R&D Profile: Integrated Thermal Modulation and Deflection of Viscous Microjets with Applications to Continuous Inkjet Printing: E. Furlani, Eastman Ko
Boston, MA | Posted on May 22nd, 2008
Overview Courtesy of Dr. Edward P. Furlani, Senior Principal Scientist, Device Physics and Simulation, Eastman Kodak Research Laboratories
Dr. Furlani is a featured speaker at next month's NSTI Nanotech 2008 conference
Researchers at Eastman Kodak have recently developed a novel CMOS/MEMS microfluidic device that enables the controlled production and redirection of streams of picoliter-sized droplets at frequency rates in the hundreds of kilohertz range [1]. This device consists of a pressurized reservoir that feeds a micro-nozzle manifold with hundreds of active orifices, each of which produces a continuous jet of fluid. An integrated cylindrical blocking structure is suspended beneath each orifice as shown in Fig. 1. This structure splits the flow from the reservoir into two opposing flows that merge immediately beneath an orifice to form the jet. Each microjet is subjected to thermal modulation as it exits the orifice, which causes the formation of droplets downstream. Controlled thermal modulation is achieved using individually addressable resistive heater elements that are integrated into the nozzle plate around each orifice, and also into the suspended blocking structure. The heaters are configured to enable symmetric or asymmetric heating. Modulated symmetric heating produces a straight stream of droplets whereas asymmetric heating causes the stream to deflect as shown in Fig. 1 (a) and (b).

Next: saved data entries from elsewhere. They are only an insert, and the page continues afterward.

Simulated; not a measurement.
{"formula": "BaV2O5(SeO3)", "space_group": "Pnma", "property": "an insulator's band gap by Slater's half-occupation idea, a semilocal stand-in for GW", "method": {"name": "the DFT-1/2 method, starting from the crystal as relaxed in r²SCAN", "program": "VASP 6.6.1; Quantum ESPRESSO 7.5 for the free atoms' tabulated potentials", "run_in": "PBEsol-1/2", "in_general": "Ferreira, Marques and Teles's method (2008) adds to PBEsol the change in an atom's potential on losing half an electron, cut off to give the widest gap. It is self-consistent, without spin–orbit coupling. Against Tran and Blaha's measured gaps (2017), ours average 0.3 eV too wide for 32 semiconductors (at worst 1.0), and too narrow for five wide-gap oxides (0.5), seven wide-gap halides (1.0), and copper(I) oxide and halides (0.9). Quantum ESPRESSO's atomic code gives that change in the potential, and VASP the levels. Our own scripts trim the change, add it to the PAW data, choose the shells and radii, and find the band edges.", "caveats": ["Its base functional and its rule for d shells were kept here partly because the alternatives overshot measured gaps further, and this crystal may have been among those compared."]}, "caution": "Some of these results are doubtful; see the notes after them.", "values": {"band_gap_in_PBEsol-1/2_in_eV": 2.23, "excess_of_the_least_direct_gap_over_the_band_gap_in_PBEsol-1/2_in_eV": 0.08}, "structure": {"cell": {"a": 14.051, "b": 5.366, "c": 9.02}, "sites": [["Ba", "4c", 0.0784, 0.25, 0.199], ["V", "4c", 0.2868, 0.25, 0.4404], ["V", "4c", 0.3391, 0.25, 0.0313], ["Se", "4c", 0.1021, 0.25, 0.7798], ["O", "4c", 0.2754, 0.25, 0.1878], ["O", "4c", 0.3043, 0.25, 0.614], ["O", "4c", 0.451, 0.25, 0.079], ["O", "4c", 0.4851, 0.25, 0.7373], ["O", "8d", 0.112, 0.0041, 0.9061], ["O", "8d", 0.1932, 0.0133, 0.4226]], "relaxed_in": "r²SCAN", "starting_structure": "a measured one from the Crystallography Open Database"}, "notes_on_the_results": {"notes": ["Band gap in PBEsol-1/2, by VASP, on the structure that r²SCAN gave: 2.23 eV, indirect, from a point near k = (0, 0.46, 0.04) to Γ. The least direct gap is 2.31 eV, at Γ. Here k is in the reciprocal axes of the conventional cell.", "In plain PBEsol, the valence top's projection on the atoms' orbitals is 91% O p. Half an electron was taken from O 2p.", "The radius was scanned on a coarser k-mesh, where plain PBEsol gives a gap of 1.86 eV. With O 2p's potential cut off at 1.24, 1.45 and 1.70 Å, the gap is 2.21, 2.21 and 1.86 eV, so 1.34 Å was taken, at the peak of a curve through those.", "With the correction, Se 4p holds 13% of the top on that mesh, short of the quarter from which a shell is corrected. Correcting it too would give 2.85 eV there, in place of 2.23. That threshold is only a convention, and a like crystal may fall on its other side.", "With the correction, the projection is 74% O p and 13% Se p at the valence top, and 87% V d at the conduction bottom.", "Band gap in r²SCAN itself, by our DFT code in the ground state: 2.13 eV, indirect, from the zone-boundary point k = (0, 0.5, 0.5) to Γ."]}, "run_times": {"this_calculation": ["VASP, PBEsol-1/2 ground state and band-edge search, with the coarser runs that choose the correction (48 atoms, 16 k-points): 92 min on 16 vCPUs (AMD EPYC)."]}}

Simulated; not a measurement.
{"formula": "Zn7(SO4)2(OH)10", "space_group": "P-1", "property": "elastic stiffness", "method": {"name": "r²SCAN, from the stresses under strains of about 1% with the atoms relaxed, at 0 K", "program": "dft", "known_error": "In our tests of r²SCAN on semiconductors and insulators without moments, the bulk modulus was typically 6% from the measured one (167 crystals), and the shear modulus 4%, mostly too high (57)."}, "notes": ["The constants are the independent ones, in Voigt's notation, with x along a and y in the plane of a and b.", "The first three moduli are a polycrystal's, as Hill's means of Reuss's and Voigt's bounds, and they give the sound speeds and the Debye temperature. The hydrostatic bulk modulus is a single crystal's, in the limit of zero pressure. The minimum conductivity is Cahill's estimate of what vibrations alone would carry in the same solid fully disordered, at high temperature, and isn't the crystal's.", "An elastically stable crystal can still have unstable vibrations.", "The remaining notes are on the crystal's structure and ground state.", "The gap in r²SCAN is typically 20 to 30% too narrow, by our tests."], "structure": {"cell": {"a": 5.452, "b": 8.013, "c": 8.941, "alpha": 67.11, "beta": 85.32, "gamma": 84.61}, "sites": [["Zn", "1a", 0, 0, 0], ["Zn", "2i", -0.0009, 0.6584, 0.332], ["Zn", "2i", 0.4605, 0.6512, 0.6066], ["Zn", "2i", 0.4963, 0.8127, 0.1883], ["H", "2i", 0.1089, 0.3222, 0.4009], ["H", "2i", 0.2297, -0.0064, 0.7445], ["H", "2i", 0.2248, 0.6607, 0.0631], ["H", "2i", 0.2163, 0.8929, 0.4005], ["H", "2i", 0.253, 0.4458, 0.8498], ["S", "2i", 0.2848, 0.221, 0.1766], ["O", "2i", 0.0879, 0.1553, 0.3037], ["O", "2i", 0.1855, 0.402, 0.4401], ["O", "2i", 0.196, 0.0893, 0.7857], ["O", "2i", 0.1988, 0.7513, 0.1107], ["O", "2i", 0.2326, 0.4073, 0.0639], ["O", "2i", 0.2898, 0.7751, 0.4065], ["O", "2i", 0.2966, 0.435, 0.7453], ["O", "2i", 0.3189, 0.0979, 0.0827], ["O", "2i", 0.4767, 0.7961, 0.7435]], "relaxed_in": "r²SCAN", "starting_structure": "a calculated one from the Materials Project"}, "values": {"bulk_modulus_GPa": 65.8, "shear_modulus_GPa": 25.4, "young_modulus_GPa": 67.4, "poisson_ratio": 0.33, "elastically_stable": true, "elastic_constants_GPa": {"C11": 115, "C12": 40.7, "C13": 44.9, "C22": 99.7, "C23": 59.5, "C33": 108, "C44": 31.8, "C55": 25.7, "C66": 21.7, "C14": -8.2, "C15": 6.4, "C16": 5.7, "C24": 12.3, "C25": 5.1, "C26": 8.2, "C34": -8.2, "C35": 8.2, "C36": 3.8, "C45": 3.8, "C46": 0.5, "C56": -5.5}, "density_g_per_cm3": 3.8, "hydrostatic_bulk_modulus_GPa": 63.5, "bulk_modulus_bounds_GPa": [63.5, 68.2], "shear_modulus_bounds_GPa": [23.0, 27.7], "universal_anisotropy_index": 1.1, "bulk_over_shear_modulus": 2.6, "young_moduli_along_x_y_z_GPa": [88.7, 53.1, 61.1], "linear_compressibilities_along_x_y_z_per_TPa": [5.57, 5.67, 4.51], "longitudinal_sound_speed_km_per_s": 5.12, "transverse_sound_speed_km_per_s": 2.58, "mean_sound_speed_km_per_s": 2.89, "debye_temperature_K": 404, "minimum_lattice_thermal_conductivity_W_per_m_K": 1.3}, "ground_state": {"method": "r²SCAN", "program": "dft", "energy_above_hull_meV_per_atom": 0, "magnetic_order": "none"}, "run_times": {"this_property": ["r²SCAN relaxation in a fixed cell for the elastic constants, 13 runs (37 atoms, 60 k-points): from 19 s (2 steps) to 38 s (6 steps) on 16 vCPUs (AMD EPYC), summing to 6.6 min."]}}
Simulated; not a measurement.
{"formula": "MnMoO4", "space_group": "I-4", "property": "effective masses", "method": {"name": "r²SCAN+U+rVV10 without spin–orbit coupling or phonons, as the bare bands' conductivity masses, averaged over each edge's carriers at 300 K", "program": "The DFT code and BoltzTraP2 26.3.1"}, "notes": ["A carrier's mass is the harmonic mean over directions.", "The distance to the next band is the least at one k-point, among the states within 0.1 eV of the edge.", "The masses are averaged over magnetic domains.", "The moments are held in their order, which a real crystal may have lost at 300 K. Another order, even of nearly the same energy, can halve or double a heavy mass.", "These masses can depend strongly on the U, and with the same U two codes differed by a quarter in one of our tests. Real carriers in such a crystal may hop as small polarons, which are left out.", "The remaining notes are on the crystal's structure and ground state.", "In our tests on oxides of divalent Mn or Ni, the gap in r²SCAN with a U was mostly too narrow, by up to 1.8 eV.", "r²SCAN+U+rVV10 can choose the wrong magnetic order, or give one to a crystal that really has none."], "caution": "Some of these results are doubtful; see the notes after them.", "values": {"electron_mass_mₑ": 3.8, "electron_masses_by_direction_mₑ": {"in the ab plane": 4.8, "along c": 2.7}, "electron_density_of_states_mass_mₑ": 4.2, "effective_density_of_conduction_states_at_300_K_per_cm3": 2.2e+20, "distance_to_the_next_conduction_band_of_its_spin_eV": 0.0, "hole_mass_mₑ": 4.1, "hole_masses_by_direction_mₑ": {"in the ab plane": 5.4, "along c": 2.7}, "hole_density_of_states_mass_mₑ": 4.8, "effective_density_of_valence_states_at_300_K_per_cm3": 2.7e+20, "distance_to_the_next_valence_band_of_its_spin_eV": 0.05}, "structure": {"cell": {"a": 6.145, "c": 8.688}, "sites": [["Mn", "2a", 0, 0, 0], ["Mo", "2c", 0, 0.5, 0.25], ["O", "8g", 0.0057, 0.2657, 0.1328]], "relaxed_in": "r²SCAN+U+rVV10 (U = 1.7 eV on Mn and 2.7 eV on Mo)", "starting_structure": "a calculated one from the Alexandria database"}, "ground_state": {"method": "r²SCAN+U+rVV10", "program": "dft", "energy_above_hull_meV_per_atom": 168, "magnetic_order": "antiferromagnetic"}, "notes_on_the_results": {"notes": ["The magnetic cell is twice as large as the crystal's primitive cell. That folds the bands, so the next band can be the same one, brought from another wavevector.", "The remaining notes are on the crystal's structure and ground state.", "The crystal's structure is within 0.1 Å of space group F-43m.", "The crystal lies 168 meV per atom above another structure of this formula, one from the Materials Project in space group P2/c.", "Another structure of this formula, a measured one (COD 1527061) in space group C2/m, lies 120 meV per atom below the crystal."], "on_the_method": {"known_error": "We have no test on magnets or on bands as narrow as its electrons' and holes', whose masses depend strongly on the functional and the U, and whose real carriers often hop as small polarons."}}, "run_times": {"this_property": ["r²SCAN+U+rVV10 single point with band energies, 5 runs (12 atoms, 108 k-points, spin-polarised): from 24 s (bands at 48 k-points) to 54 s (bands at 320 k-points) on 16 vCPUs (AMD EPYC), summing to 3.7 min.", "BoltzTraP2, band interpolation and Boltzmann transport (12 atoms, 14 bands, 569 irreducible k-points): 10 s on 4 vCPUs (Intel Xeon).", "Together these used 60 vCPU-minutes."]}}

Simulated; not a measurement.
{"formula": "CaNi5In7", "space_group": "Imm2", "property": "Bader charges", "method": {"name": "r²SCAN, with Bader's analysis of the density", "program": "our DFT code", "known_error": "In our tests on over 100 crystals, our DFT code's and VASP's mean charges of an element differed by 0.01 e in the median, and by about 0.3 e at most, in perchlorates, where our DFT code's match a calculation with all the electrons."}, "notes": ["Sites are numbered by element in the order of the structure's list, and are given only where an element's atoms differ by 0.05 e or more.", "A Bader charge is not an oxidation state: in a salt it's usually smaller, and in an alloy it also counts how the atoms share the space.", "Our own script averages the atoms' charges, and gives any maximum of the density on a bond between two like atoms of a non-metal or metalloid to those atoms.", "Electrons between the atoms, as in an electride, count as an atom's unless the density has a maximum there."], "values": {"mean_charges_e": {"Ca": 1.34, "Ni": -0.38, "In": 0.08}, "charges_of_unlike_sites_e": {"In1": 0.02, "In2": 0.15, "In3": 0.01, "In4": 0.05, "In5": 0.13}, "mean_basin_volumes_Å3": {"Ca": 13.6, "Ni": 14.9, "In": 20.1}}, "structure": {"cell": {"a": 5.411, "b": 9.236, "c": 9.162}, "sites": [["Ca", "2a", 0, 0, 0], ["Ni", "2b", 0, 0.5, 0.2645], ["Ni", "8e", 0.2413, 0.2532, 0.751], ["In", "2a", 0, 0, 0.3446], ["In", "2a", 0, 0, 0.6744], ["In", "2b", 0, 0.5, 0.7324], ["In", "4d", 0, 0.3048, 0.4831], ["In", "4d", 0, 0.3367, 0.0223]], "relaxed_in": "r²SCAN", "starting_structure": "a calculated one from the Alexandria database"}, "ground_state": {"method": "r²SCAN", "program": "our DFT code", "energy_above_hull_meV_per_atom": 109, "magnetic_order": "none"}, "run_times": {"this_property": ["Our DFT code, r²SCAN single point with Bader charges (13 atoms, 384 k-points): 41 s on 16 vCPUs (Intel Xeon)."]}}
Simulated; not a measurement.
{"formula": "SrRhPdAs2", "space_group": "I-4m2", "property": "plasma frequency and Fermi velocity", "method": {"name": "r²SCAN", "program": "The DFT code and BoltzTraP2 26.3.1", "known_error": "In our tests on 28 metals, its plasma frequencies missed the measured ones by 13% in the median and were mostly too high, most of all in the magnets Fe and FeSn, at 1.7 and 2.6 times the measured."}, "notes": ["BoltzTraP2 interpolated the bands from 444 irreducible k-points. The sums over the Fermi surface are at 300 K, without spin–orbit coupling. The plasma frequency is Drude's, unscreened. All electrons are taken to have one mean free path λ, which isn't calculated. Correlations that make electrons heavier are left out."], "values": {"plasma_frequency_eV": 3.95, "rms_fermi_velocity_1e5_m_per_s": 4.22, "resistivity_times_mean_free_path_1e-16_ohm_m2": 14.9, "lowest_plasma_frequency_eV": 3.75, "highest_plasma_frequency_eV": 4.33, "resistivity_times_mean_free_path_along_best_axis_1e-16_ohm_m2": 14.3, "resistivity_times_mean_free_path_along_worst_axis_1e-16_ohm_m2": 16.2}, "structure": {"cell": {"a": 4.333, "c": 10.513}, "sites": [["Sr", "2a", 0, 0, 0], ["Rh", "2c", 0, 0.5, 0.25], ["Pd", "2d", 0, 0.5, 0.75], ["As", "4e", 0, 0, 0.3689]], "relaxed_in": "r²SCAN", "starting_structure": "a calculated one from the Alexandria database"}, "ground_state": {"method": "r²SCAN", "program": "dft", "energy_above_hull_meV_per_atom": 76, "magnetic_order": "none"}, "notes_on_the_results": {"notes": ["The plasma frequency is 3.75 eV in the ab plane and 4.33 along c, with a root mean square of 3.95. On their own k-mesh, these sums have 0.66 states per eV and atom at the Fermi level.", "The resistivity times λ is 14.3 × 10⁻¹⁶ Ω m² in the ab plane and 16.2 along c, with a harmonic mean of 14.9."]}, "run_times": {"this_property": ["r²SCAN single point with band energies, 4 runs (5 atoms, 512 k-points): from 17 s (bands at 89 k-points) to 34 s (bands at 320 k-points) on 4 vCPUs (AMD EPYC), summing to 1.7 min.", "r²SCAN single point with band energies (5 atoms, 512 k-points, bands at 444 k-points): 13 s on 16 vCPUs (AMD EPYC).", "BoltzTraP2, band interpolation and Boltzmann transport, 3 runs (5 atoms, 5 bands): from 6 s (89 irreducible k-points) to 7 s (444 irreducible k-points) on 4 vCPUs (Intel Xeon), summing to 19 s.", "Together these used 12 vCPU-minutes."]}}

The ability to generate and redirect droplets at the microscale is useful for numerous applications including continuous inkjet printing in which only a fraction of the generated droplets are used to render an image; unused droplets are guttered and recirculated to the reservoir. The integrated CMOS-based thermal modulation and deflection capability of this novel device represents distinct advantages over conventional continuous inkjet printing systems that rely on piezoelectric driven droplet generation and electrostatic deflection that requires charged droplets. The advantages of this technology include a high level of integration, individually addressable orifices, which enable selective droplet generation and deflection at each orifice, low power consumption, and high reliability with low cost due to microfabrication processing. Further work is planned to characterize the performance of the device for various fluids and to increase the frequency response and resolution of the droplet generation.
[1] C.N. Delametter, J.M. Chwalek, and D.P. Trauernicht, "Deflection Enhancement for Continuous Ink Jet printers," U.S.Patent 6,497,510, Issued Dec. 24, 2002. [2] E. P. Furlani, "Temporal instability of viscous liquid microjets with spatially varying surface tension," J. Phys. A: Math. and Gen. 38, 263-276, 2005. [3] E. P. Furlani, B. G. Price, G. Hawkins, and A. G. Lopez, "Thermally Induced Marangoni Instability of Liquid Microjets with Application to Continuous Inkjet Printing", Proc. NSTI Nanotechnology Conference, 2006. [4] E. P. Furlani and K. C. Ng, "Numerical Analysis of Nonlinear Deformation and Breakup of Slender Microjets with Application to Continuous Inkjet Printing", Proc. NSTI Nanotechnology Conference, 2007.